■ **Work task**:
Starting at the line with "First-principles data" and going on through the line with "According to hybrid", reproduce each line in the records below exactly and nothing more.

Saved data entries

=== Begin Enclosure ===

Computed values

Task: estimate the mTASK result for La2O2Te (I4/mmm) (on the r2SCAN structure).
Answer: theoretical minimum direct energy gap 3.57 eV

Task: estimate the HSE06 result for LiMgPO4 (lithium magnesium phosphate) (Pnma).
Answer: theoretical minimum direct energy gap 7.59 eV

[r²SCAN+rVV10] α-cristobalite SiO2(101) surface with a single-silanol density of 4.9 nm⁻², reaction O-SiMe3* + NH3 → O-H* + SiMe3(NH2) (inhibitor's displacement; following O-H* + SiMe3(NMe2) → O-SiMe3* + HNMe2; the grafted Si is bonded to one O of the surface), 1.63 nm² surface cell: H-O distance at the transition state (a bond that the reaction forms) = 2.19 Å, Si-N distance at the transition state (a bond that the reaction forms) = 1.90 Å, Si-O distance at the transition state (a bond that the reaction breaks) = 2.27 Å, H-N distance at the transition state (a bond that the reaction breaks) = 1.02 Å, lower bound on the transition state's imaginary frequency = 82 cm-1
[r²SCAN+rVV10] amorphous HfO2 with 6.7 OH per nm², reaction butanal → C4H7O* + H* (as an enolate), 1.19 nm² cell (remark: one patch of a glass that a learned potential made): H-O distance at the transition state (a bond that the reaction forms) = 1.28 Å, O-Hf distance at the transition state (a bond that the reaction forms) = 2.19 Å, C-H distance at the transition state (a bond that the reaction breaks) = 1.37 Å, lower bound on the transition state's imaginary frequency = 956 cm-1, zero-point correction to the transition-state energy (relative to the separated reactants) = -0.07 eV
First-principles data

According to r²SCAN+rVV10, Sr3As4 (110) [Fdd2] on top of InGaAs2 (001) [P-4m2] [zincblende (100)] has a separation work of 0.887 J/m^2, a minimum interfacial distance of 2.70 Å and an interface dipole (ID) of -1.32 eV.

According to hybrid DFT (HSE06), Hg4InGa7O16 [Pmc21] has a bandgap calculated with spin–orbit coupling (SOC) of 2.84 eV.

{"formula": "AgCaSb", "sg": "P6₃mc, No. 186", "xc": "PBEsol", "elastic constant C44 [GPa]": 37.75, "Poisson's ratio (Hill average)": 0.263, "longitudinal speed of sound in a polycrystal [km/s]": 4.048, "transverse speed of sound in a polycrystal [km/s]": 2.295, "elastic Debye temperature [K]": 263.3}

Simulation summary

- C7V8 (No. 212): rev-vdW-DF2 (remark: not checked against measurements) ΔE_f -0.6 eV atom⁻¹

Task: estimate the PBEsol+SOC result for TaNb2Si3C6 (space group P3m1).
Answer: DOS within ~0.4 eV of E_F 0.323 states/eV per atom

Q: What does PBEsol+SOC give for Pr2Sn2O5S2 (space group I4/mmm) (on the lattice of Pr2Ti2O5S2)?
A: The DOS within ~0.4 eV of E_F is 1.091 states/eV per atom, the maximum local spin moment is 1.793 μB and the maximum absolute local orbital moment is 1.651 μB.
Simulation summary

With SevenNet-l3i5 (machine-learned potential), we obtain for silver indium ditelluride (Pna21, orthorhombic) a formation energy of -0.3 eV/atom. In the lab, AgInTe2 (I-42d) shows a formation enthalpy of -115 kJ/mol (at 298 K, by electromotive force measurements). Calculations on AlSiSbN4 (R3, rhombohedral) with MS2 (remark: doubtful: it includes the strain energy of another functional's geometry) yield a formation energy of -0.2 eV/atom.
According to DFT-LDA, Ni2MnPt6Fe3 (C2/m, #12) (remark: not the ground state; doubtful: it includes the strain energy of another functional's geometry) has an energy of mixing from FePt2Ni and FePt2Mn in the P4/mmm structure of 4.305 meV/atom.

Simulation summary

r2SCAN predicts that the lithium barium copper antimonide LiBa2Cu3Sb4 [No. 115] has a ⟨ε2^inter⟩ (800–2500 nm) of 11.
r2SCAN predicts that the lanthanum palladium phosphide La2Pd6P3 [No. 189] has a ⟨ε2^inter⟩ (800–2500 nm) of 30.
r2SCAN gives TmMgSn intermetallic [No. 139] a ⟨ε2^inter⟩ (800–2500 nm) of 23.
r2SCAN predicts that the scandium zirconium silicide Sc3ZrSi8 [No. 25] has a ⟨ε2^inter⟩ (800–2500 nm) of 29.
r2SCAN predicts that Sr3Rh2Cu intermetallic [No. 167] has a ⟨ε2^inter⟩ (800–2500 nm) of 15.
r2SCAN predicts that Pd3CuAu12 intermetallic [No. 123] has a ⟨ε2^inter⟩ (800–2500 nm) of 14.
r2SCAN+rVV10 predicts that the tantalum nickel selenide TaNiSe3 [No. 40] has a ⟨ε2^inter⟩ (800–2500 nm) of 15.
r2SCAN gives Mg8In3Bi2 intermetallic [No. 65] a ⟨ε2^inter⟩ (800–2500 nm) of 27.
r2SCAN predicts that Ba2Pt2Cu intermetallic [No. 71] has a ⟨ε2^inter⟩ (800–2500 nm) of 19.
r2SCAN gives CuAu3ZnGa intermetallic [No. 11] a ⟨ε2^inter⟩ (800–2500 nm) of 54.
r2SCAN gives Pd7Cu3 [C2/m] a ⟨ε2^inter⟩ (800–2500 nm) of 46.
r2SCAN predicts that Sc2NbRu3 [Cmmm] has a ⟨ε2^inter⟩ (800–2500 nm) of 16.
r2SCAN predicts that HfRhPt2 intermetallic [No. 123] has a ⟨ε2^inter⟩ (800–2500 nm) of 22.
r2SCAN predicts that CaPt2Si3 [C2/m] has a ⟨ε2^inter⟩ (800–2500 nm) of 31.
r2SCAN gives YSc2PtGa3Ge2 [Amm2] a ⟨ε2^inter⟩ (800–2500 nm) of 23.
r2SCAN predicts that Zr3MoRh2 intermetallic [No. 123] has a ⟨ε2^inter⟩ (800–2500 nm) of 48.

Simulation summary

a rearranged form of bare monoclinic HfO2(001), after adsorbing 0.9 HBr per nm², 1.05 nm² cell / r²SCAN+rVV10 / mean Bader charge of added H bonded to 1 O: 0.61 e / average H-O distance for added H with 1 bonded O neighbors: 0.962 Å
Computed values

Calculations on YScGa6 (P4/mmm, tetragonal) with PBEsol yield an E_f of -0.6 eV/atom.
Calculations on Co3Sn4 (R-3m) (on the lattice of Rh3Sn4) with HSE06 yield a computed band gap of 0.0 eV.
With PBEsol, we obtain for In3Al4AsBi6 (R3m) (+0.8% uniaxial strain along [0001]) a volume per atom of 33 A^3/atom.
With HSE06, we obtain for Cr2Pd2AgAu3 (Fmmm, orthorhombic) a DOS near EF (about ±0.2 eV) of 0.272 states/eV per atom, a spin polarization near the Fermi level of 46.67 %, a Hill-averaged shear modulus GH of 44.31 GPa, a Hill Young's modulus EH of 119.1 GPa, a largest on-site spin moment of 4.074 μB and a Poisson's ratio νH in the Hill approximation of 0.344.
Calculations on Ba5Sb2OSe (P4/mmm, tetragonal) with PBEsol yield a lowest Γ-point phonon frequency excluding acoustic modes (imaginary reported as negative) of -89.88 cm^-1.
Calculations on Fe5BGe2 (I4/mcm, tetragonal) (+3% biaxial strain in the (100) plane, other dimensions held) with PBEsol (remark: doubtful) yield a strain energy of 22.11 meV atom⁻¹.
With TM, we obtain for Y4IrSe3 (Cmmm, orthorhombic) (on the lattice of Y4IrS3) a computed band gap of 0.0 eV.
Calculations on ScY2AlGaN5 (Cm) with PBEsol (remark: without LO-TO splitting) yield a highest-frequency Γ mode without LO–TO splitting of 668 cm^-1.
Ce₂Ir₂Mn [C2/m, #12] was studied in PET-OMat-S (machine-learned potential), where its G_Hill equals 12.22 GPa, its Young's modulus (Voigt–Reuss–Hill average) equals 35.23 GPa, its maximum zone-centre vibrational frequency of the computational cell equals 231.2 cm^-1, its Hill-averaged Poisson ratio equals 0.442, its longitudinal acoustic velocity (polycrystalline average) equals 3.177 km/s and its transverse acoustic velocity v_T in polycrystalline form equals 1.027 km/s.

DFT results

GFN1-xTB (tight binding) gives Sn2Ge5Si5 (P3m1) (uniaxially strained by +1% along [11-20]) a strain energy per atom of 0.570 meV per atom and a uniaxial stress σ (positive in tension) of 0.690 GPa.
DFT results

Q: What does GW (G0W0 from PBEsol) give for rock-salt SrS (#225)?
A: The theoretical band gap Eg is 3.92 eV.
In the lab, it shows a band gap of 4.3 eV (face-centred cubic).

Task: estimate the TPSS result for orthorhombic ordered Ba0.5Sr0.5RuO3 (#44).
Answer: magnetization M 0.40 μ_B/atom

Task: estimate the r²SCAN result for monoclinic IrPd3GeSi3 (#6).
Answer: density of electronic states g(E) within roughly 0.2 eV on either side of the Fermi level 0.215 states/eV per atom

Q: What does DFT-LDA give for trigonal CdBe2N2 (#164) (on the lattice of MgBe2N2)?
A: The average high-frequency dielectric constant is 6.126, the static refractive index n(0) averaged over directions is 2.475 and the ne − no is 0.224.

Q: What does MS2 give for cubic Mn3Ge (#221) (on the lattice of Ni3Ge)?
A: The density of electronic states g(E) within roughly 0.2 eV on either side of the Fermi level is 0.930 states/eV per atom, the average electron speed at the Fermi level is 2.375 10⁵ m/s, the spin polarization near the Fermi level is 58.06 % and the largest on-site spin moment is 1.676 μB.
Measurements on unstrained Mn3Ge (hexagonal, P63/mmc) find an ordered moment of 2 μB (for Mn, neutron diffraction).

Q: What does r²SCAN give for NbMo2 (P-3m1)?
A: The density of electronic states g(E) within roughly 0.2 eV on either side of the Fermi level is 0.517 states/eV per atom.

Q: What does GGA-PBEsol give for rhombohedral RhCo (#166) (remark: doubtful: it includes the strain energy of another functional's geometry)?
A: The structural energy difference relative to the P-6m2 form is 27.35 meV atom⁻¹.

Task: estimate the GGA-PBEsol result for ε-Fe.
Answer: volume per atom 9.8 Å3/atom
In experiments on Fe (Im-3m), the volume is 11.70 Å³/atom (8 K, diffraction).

=== End Enclosure ===

■ **Solution below**:
First-principles data

According to r²SCAN+rVV10, Sr3As4 (110) [Fdd2] on top of InGaAs2 (001) [P-4m2] [zincblende (100)] has a separation work of 0.887 J/m^2, a minimum interfacial distance of 2.70 Å and an interface dipole (ID) of -1.32 eV.

According to hybrid DFT (HSE06), Hg4InGa7O16 [Pmc21] has a bandgap calculated with spin–orbit coupling (SOC) of 2.84 eV.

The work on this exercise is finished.